• _EXERCISE_
Which lines of the entries below run from the one holding "C -1.993 0.672 -2.157" to the one holding "H 2.024 2.081 -0.23", inclusive? Set down exactly those lines and no others.

╭──

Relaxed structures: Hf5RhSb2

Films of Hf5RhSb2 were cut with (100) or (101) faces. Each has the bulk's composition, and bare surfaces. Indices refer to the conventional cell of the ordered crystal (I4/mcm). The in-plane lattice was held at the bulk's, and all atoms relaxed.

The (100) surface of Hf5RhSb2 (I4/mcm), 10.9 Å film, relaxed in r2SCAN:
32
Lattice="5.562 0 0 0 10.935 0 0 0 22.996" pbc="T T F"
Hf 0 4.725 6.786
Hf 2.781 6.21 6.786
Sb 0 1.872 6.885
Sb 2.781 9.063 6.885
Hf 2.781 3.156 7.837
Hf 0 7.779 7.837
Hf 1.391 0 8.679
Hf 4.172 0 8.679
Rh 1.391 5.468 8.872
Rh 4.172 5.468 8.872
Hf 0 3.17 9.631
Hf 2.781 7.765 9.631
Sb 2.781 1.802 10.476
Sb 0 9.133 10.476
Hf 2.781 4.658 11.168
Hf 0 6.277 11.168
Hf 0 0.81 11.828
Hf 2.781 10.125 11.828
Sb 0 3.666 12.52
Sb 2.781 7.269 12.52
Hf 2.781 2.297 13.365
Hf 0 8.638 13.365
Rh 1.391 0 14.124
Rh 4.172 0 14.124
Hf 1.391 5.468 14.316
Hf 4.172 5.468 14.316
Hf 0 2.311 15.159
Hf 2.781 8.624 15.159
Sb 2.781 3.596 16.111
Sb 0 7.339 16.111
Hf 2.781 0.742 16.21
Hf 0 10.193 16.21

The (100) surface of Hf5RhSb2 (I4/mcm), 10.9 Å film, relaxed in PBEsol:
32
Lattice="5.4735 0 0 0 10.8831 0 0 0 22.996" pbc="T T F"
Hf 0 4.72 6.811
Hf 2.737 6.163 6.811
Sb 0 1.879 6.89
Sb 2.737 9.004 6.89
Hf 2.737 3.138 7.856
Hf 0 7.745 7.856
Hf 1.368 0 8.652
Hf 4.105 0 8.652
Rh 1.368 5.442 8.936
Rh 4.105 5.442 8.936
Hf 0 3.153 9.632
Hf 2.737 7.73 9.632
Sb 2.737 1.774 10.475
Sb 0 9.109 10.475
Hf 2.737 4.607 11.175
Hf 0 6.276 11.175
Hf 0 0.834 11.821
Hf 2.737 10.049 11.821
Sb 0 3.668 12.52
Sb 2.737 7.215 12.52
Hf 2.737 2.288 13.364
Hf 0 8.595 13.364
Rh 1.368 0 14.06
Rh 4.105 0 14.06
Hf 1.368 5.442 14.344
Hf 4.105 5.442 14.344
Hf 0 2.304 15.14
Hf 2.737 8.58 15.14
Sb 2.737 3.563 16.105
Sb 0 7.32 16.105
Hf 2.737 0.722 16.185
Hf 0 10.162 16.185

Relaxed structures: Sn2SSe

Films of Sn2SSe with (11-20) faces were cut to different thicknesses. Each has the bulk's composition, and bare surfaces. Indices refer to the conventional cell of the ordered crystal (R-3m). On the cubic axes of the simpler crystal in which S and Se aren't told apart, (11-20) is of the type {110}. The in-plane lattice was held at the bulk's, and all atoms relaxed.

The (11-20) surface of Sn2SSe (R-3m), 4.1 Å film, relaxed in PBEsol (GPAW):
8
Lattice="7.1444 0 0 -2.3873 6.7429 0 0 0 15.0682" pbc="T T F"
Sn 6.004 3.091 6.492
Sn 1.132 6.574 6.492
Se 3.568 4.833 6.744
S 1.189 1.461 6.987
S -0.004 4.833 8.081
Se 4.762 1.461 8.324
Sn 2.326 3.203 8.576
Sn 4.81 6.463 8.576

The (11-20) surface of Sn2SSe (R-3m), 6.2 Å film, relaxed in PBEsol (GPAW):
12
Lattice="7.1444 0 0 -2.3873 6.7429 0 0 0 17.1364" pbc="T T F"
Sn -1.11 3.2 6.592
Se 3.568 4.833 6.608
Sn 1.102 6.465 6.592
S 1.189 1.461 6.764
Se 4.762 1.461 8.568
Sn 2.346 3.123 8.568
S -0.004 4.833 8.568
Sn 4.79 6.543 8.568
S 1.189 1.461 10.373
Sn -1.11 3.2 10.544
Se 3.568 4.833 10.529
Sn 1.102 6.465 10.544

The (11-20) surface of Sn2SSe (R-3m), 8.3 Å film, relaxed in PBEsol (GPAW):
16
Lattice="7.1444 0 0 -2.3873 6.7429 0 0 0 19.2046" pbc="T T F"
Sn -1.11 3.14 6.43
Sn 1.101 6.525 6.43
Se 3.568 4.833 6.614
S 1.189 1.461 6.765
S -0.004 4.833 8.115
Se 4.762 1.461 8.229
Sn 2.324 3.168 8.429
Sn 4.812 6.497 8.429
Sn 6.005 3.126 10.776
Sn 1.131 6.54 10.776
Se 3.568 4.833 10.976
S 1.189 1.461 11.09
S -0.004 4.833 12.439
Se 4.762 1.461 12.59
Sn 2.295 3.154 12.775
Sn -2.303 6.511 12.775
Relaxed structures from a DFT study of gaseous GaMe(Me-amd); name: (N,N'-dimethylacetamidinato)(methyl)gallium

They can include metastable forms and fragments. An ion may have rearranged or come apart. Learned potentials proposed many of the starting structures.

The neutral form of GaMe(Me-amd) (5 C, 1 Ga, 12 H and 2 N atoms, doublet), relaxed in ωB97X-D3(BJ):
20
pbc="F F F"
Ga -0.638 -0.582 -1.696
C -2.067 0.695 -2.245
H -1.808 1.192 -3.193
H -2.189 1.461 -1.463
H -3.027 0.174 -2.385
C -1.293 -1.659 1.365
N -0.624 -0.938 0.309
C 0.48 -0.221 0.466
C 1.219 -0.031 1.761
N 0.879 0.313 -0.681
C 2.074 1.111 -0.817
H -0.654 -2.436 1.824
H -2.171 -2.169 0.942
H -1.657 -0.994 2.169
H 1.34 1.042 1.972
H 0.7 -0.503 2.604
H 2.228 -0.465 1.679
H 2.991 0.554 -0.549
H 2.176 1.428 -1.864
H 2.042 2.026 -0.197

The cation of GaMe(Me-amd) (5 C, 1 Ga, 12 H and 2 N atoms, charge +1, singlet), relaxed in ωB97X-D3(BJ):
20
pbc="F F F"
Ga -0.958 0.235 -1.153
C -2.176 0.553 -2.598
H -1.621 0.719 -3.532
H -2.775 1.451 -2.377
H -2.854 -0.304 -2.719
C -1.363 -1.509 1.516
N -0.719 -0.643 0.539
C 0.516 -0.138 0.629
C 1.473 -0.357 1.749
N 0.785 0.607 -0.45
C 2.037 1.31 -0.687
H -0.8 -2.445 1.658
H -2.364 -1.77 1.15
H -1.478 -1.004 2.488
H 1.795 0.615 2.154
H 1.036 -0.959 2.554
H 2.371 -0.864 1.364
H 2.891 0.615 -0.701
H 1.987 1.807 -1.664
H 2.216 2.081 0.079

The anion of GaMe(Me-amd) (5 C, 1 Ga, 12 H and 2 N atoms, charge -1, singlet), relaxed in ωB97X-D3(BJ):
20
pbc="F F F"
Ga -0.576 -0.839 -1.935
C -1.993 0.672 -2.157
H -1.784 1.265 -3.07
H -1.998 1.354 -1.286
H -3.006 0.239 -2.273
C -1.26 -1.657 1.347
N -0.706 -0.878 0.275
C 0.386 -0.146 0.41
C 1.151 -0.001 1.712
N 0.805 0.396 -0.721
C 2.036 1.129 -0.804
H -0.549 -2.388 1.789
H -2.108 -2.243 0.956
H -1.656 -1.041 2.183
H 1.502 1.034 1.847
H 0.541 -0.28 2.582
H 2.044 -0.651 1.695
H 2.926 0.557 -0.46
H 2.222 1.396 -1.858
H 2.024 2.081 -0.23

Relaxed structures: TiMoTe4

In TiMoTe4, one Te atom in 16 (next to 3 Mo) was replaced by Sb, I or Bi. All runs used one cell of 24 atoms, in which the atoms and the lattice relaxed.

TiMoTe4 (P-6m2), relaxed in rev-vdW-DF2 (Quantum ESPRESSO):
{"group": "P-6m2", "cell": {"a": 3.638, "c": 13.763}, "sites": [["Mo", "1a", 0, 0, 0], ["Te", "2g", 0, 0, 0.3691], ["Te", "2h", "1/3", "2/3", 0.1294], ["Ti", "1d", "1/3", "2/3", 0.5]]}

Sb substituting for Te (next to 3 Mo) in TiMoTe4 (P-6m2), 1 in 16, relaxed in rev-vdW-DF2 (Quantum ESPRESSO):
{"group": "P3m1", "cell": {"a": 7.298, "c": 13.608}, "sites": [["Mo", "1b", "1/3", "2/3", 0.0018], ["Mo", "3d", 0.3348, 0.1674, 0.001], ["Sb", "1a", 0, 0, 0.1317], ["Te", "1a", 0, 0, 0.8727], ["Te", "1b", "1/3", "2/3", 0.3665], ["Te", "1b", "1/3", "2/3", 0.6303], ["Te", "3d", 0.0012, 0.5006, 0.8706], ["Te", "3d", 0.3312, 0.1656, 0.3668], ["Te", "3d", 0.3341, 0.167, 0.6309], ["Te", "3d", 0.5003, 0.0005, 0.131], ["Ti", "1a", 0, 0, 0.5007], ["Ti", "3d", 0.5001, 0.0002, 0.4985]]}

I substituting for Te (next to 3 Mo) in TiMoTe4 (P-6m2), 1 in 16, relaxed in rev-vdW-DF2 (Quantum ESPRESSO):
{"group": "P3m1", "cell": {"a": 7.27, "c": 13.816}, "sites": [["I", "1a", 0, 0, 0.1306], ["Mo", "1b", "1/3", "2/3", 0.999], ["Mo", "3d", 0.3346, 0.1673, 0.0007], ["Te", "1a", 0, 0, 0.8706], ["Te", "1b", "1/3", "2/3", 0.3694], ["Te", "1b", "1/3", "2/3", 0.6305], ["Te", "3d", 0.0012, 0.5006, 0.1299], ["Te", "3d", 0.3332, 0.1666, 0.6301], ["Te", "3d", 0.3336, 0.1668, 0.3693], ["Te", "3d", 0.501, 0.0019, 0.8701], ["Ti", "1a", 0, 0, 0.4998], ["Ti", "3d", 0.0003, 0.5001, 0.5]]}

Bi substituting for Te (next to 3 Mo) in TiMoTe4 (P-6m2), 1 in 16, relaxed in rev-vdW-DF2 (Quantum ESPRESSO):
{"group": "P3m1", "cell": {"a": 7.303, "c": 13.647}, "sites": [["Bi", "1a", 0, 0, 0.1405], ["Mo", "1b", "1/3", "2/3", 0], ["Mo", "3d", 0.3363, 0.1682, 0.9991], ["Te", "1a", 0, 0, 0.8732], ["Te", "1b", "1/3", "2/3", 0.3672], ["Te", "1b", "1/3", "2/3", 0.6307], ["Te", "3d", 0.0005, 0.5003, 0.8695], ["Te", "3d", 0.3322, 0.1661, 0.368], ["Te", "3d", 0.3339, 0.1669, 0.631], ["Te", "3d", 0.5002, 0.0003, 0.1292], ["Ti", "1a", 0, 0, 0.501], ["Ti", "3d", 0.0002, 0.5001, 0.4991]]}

╰──
╭──

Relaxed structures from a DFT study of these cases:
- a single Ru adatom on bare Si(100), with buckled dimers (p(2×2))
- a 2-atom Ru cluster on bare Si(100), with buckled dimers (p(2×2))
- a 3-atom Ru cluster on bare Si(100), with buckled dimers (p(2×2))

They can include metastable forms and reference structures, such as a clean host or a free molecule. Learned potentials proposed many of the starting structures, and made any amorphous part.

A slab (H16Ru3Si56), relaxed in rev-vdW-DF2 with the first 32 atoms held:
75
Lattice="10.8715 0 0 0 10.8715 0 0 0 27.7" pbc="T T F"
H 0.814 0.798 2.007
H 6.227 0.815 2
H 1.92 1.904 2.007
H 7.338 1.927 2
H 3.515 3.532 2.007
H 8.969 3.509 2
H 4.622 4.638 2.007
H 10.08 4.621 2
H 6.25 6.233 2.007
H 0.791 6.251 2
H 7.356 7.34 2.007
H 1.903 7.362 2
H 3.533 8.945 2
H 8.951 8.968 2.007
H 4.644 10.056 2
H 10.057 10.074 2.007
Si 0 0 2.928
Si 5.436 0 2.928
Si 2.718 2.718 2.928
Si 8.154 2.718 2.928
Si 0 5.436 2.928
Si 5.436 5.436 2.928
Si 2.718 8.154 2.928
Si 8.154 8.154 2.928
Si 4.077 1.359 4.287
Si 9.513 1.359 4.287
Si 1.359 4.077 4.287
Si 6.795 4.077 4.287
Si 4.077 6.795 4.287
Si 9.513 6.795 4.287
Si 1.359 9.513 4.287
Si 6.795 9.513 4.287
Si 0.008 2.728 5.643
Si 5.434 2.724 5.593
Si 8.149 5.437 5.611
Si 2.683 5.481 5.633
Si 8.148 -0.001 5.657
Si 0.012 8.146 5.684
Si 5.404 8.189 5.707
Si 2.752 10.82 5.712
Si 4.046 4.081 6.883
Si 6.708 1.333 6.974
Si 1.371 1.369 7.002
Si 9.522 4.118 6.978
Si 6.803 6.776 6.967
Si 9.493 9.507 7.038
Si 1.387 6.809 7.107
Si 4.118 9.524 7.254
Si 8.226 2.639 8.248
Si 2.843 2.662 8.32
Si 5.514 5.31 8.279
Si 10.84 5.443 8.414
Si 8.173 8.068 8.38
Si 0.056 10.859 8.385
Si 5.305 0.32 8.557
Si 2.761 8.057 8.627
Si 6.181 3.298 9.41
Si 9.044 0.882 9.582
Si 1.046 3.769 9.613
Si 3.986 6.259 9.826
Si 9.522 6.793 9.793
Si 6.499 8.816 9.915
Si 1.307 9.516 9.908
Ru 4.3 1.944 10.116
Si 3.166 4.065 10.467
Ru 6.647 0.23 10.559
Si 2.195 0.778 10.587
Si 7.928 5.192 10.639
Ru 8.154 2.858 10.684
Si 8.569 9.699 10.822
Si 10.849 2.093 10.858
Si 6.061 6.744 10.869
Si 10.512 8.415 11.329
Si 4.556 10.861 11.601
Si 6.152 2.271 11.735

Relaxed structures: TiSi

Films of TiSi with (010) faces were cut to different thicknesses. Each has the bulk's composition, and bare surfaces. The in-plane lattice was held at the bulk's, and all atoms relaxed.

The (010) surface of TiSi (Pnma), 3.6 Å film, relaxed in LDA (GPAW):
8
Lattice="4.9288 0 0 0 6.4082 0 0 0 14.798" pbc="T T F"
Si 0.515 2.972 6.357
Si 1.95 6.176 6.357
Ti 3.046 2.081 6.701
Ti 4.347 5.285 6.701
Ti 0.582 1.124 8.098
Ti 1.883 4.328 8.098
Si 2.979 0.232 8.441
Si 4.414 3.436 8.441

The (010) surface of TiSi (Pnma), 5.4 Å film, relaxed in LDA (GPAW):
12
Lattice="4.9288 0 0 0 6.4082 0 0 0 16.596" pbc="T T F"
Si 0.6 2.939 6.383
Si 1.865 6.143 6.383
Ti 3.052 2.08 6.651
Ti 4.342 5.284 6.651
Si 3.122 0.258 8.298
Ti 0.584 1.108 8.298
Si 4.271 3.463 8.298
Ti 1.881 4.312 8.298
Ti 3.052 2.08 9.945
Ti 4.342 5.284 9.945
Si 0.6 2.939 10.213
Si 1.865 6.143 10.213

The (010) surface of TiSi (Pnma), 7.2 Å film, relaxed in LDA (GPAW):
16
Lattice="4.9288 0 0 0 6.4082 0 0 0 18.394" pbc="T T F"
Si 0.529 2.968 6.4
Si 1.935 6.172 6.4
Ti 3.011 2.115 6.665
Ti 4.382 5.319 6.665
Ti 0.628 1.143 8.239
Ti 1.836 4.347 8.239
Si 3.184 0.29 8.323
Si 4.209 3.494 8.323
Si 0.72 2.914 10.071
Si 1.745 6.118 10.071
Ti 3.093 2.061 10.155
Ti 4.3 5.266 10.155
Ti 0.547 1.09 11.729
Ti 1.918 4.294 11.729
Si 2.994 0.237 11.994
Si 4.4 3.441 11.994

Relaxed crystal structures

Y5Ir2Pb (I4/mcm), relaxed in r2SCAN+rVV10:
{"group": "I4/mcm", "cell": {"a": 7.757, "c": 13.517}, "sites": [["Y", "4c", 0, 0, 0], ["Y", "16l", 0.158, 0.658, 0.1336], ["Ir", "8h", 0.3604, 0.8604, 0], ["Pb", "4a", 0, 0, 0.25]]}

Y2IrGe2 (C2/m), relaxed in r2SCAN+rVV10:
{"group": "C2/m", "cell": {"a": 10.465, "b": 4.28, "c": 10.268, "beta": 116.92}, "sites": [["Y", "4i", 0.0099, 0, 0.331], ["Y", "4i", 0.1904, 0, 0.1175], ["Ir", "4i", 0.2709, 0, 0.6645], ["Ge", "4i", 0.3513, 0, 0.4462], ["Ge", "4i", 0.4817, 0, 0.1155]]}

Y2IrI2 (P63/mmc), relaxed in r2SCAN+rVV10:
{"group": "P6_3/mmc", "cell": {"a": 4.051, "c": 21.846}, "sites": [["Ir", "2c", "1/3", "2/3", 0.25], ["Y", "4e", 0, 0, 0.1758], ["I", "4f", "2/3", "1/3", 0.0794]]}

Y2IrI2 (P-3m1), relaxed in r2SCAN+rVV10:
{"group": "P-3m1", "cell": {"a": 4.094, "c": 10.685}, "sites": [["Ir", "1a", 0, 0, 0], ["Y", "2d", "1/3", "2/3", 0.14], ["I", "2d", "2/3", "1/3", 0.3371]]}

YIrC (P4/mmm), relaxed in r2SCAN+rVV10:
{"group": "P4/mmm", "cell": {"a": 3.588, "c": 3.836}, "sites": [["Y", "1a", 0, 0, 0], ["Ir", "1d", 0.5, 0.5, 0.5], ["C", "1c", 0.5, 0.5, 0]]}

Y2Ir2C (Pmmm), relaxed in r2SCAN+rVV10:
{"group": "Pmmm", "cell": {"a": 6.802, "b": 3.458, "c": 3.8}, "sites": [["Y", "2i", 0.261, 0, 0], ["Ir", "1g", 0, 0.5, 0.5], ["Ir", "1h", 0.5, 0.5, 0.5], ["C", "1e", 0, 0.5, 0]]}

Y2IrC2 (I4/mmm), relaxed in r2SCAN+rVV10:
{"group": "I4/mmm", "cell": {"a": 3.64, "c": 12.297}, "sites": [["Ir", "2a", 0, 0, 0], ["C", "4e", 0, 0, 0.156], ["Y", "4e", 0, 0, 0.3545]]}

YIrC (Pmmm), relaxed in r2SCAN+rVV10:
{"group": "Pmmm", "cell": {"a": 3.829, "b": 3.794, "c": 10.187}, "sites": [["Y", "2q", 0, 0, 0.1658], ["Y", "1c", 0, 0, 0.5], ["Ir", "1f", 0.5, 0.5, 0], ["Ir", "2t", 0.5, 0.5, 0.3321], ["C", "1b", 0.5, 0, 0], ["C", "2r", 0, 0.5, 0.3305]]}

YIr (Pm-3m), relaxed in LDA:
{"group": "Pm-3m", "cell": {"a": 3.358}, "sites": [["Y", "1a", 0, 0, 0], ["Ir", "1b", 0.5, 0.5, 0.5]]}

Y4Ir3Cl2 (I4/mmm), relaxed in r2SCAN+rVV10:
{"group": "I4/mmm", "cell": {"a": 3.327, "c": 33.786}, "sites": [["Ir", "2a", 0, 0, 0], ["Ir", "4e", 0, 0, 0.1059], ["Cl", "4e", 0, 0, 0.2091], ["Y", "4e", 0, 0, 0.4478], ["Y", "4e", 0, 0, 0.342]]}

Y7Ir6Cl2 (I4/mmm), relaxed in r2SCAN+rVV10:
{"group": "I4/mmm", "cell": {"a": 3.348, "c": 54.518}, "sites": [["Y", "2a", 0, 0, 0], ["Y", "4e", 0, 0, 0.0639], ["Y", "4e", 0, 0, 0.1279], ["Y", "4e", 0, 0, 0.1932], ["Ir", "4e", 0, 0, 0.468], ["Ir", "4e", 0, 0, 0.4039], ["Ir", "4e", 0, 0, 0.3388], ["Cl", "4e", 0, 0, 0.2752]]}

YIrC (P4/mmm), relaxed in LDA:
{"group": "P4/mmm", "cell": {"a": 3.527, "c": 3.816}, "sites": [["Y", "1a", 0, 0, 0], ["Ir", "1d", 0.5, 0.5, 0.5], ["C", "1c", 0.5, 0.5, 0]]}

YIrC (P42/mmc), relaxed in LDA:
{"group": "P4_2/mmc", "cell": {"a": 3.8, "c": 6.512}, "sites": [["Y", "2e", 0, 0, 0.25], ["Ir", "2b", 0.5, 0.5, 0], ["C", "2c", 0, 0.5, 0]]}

╰──
╭──

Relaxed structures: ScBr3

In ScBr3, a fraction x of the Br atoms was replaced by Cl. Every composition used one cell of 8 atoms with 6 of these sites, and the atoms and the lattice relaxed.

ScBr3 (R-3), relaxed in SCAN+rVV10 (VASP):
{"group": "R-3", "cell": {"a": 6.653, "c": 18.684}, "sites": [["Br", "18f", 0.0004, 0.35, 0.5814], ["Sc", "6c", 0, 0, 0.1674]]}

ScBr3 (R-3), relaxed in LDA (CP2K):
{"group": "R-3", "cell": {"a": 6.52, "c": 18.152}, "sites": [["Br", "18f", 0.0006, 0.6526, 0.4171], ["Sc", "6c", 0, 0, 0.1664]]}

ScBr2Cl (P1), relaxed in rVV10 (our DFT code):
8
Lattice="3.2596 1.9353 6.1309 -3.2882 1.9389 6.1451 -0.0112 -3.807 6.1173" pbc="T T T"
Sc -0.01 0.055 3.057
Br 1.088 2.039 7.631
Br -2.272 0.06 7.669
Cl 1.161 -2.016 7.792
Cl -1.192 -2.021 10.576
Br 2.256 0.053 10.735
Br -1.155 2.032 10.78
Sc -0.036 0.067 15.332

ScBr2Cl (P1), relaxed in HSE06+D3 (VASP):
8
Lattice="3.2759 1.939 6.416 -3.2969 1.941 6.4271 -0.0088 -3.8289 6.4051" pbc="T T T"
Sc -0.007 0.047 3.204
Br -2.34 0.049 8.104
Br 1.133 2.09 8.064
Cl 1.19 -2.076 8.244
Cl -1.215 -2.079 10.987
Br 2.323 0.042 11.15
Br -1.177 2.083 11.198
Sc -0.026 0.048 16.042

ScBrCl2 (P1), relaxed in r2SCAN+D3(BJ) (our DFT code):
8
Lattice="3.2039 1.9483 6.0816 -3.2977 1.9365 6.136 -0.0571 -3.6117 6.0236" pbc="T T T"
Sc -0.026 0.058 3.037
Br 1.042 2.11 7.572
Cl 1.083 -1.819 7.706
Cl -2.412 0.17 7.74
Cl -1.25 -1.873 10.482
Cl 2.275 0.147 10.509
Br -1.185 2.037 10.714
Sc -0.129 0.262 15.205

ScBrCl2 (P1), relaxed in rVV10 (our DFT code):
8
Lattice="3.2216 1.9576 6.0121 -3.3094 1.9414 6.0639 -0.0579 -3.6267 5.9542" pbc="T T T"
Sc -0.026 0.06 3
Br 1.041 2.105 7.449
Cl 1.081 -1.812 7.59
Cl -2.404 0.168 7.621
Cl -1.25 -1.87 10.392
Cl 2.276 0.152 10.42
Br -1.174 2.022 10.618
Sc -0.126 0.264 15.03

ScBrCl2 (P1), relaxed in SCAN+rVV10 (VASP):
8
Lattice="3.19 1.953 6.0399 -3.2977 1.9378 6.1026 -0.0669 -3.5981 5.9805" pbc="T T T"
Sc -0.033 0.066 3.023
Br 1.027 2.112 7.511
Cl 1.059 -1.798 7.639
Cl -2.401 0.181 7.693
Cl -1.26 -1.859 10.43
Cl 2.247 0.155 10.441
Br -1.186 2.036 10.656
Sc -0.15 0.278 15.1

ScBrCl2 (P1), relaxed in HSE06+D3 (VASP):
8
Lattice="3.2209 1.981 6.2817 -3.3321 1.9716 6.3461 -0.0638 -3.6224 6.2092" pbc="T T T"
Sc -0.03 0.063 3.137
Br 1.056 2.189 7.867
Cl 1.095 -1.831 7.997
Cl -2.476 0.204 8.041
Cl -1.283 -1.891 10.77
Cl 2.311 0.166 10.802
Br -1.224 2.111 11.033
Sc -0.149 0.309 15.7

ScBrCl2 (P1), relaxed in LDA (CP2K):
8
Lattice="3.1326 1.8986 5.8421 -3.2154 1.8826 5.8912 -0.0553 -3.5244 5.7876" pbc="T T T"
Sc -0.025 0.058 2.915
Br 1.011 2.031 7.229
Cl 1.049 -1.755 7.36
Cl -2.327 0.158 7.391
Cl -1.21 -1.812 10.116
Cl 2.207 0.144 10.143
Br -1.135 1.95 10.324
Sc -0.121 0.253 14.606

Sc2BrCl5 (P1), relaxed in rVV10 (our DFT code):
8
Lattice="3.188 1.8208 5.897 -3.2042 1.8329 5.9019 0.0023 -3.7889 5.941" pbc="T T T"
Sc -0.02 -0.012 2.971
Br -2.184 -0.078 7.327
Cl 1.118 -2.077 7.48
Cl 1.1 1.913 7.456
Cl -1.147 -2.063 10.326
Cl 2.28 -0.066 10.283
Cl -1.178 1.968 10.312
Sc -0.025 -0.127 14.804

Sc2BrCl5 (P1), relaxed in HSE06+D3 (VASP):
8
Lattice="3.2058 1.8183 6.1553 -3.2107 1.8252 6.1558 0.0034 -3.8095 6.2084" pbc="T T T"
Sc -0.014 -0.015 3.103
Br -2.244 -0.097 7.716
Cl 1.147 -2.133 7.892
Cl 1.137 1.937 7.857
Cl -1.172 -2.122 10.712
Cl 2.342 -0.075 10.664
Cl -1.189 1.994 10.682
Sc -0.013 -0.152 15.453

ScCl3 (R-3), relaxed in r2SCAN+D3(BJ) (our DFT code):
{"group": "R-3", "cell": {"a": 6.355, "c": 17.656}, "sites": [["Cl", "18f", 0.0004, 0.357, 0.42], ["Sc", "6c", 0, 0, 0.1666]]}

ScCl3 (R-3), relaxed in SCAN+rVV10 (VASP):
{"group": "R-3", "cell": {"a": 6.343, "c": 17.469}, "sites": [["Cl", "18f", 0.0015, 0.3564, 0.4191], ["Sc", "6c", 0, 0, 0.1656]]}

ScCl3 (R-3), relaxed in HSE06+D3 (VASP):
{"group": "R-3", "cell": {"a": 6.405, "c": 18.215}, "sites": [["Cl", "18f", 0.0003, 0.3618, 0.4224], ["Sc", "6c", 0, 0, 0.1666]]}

╰──

• _WRITTEN SOLUTION_
C -1.993 0.672 -2.157
H -1.784 1.265 -3.07
H -1.998 1.354 -1.286
H -3.006 0.239 -2.273
C -1.26 -1.657 1.347
N -0.706 -0.878 0.275
C 0.386 -0.146 0.41
C 1.151 -0.001 1.712
N 0.805 0.396 -0.721
C 2.036 1.129 -0.804
H -0.549 -2.388 1.789
H -2.108 -2.243 0.956
H -1.656 -1.041 2.183
H 1.502 1.034 1.847
H 0.541 -0.28 2.582
H 2.044 -0.651 1.695
H 2.926 0.557 -0.46
H 2.222 1.396 -1.858
H 2.024 2.081 -0.23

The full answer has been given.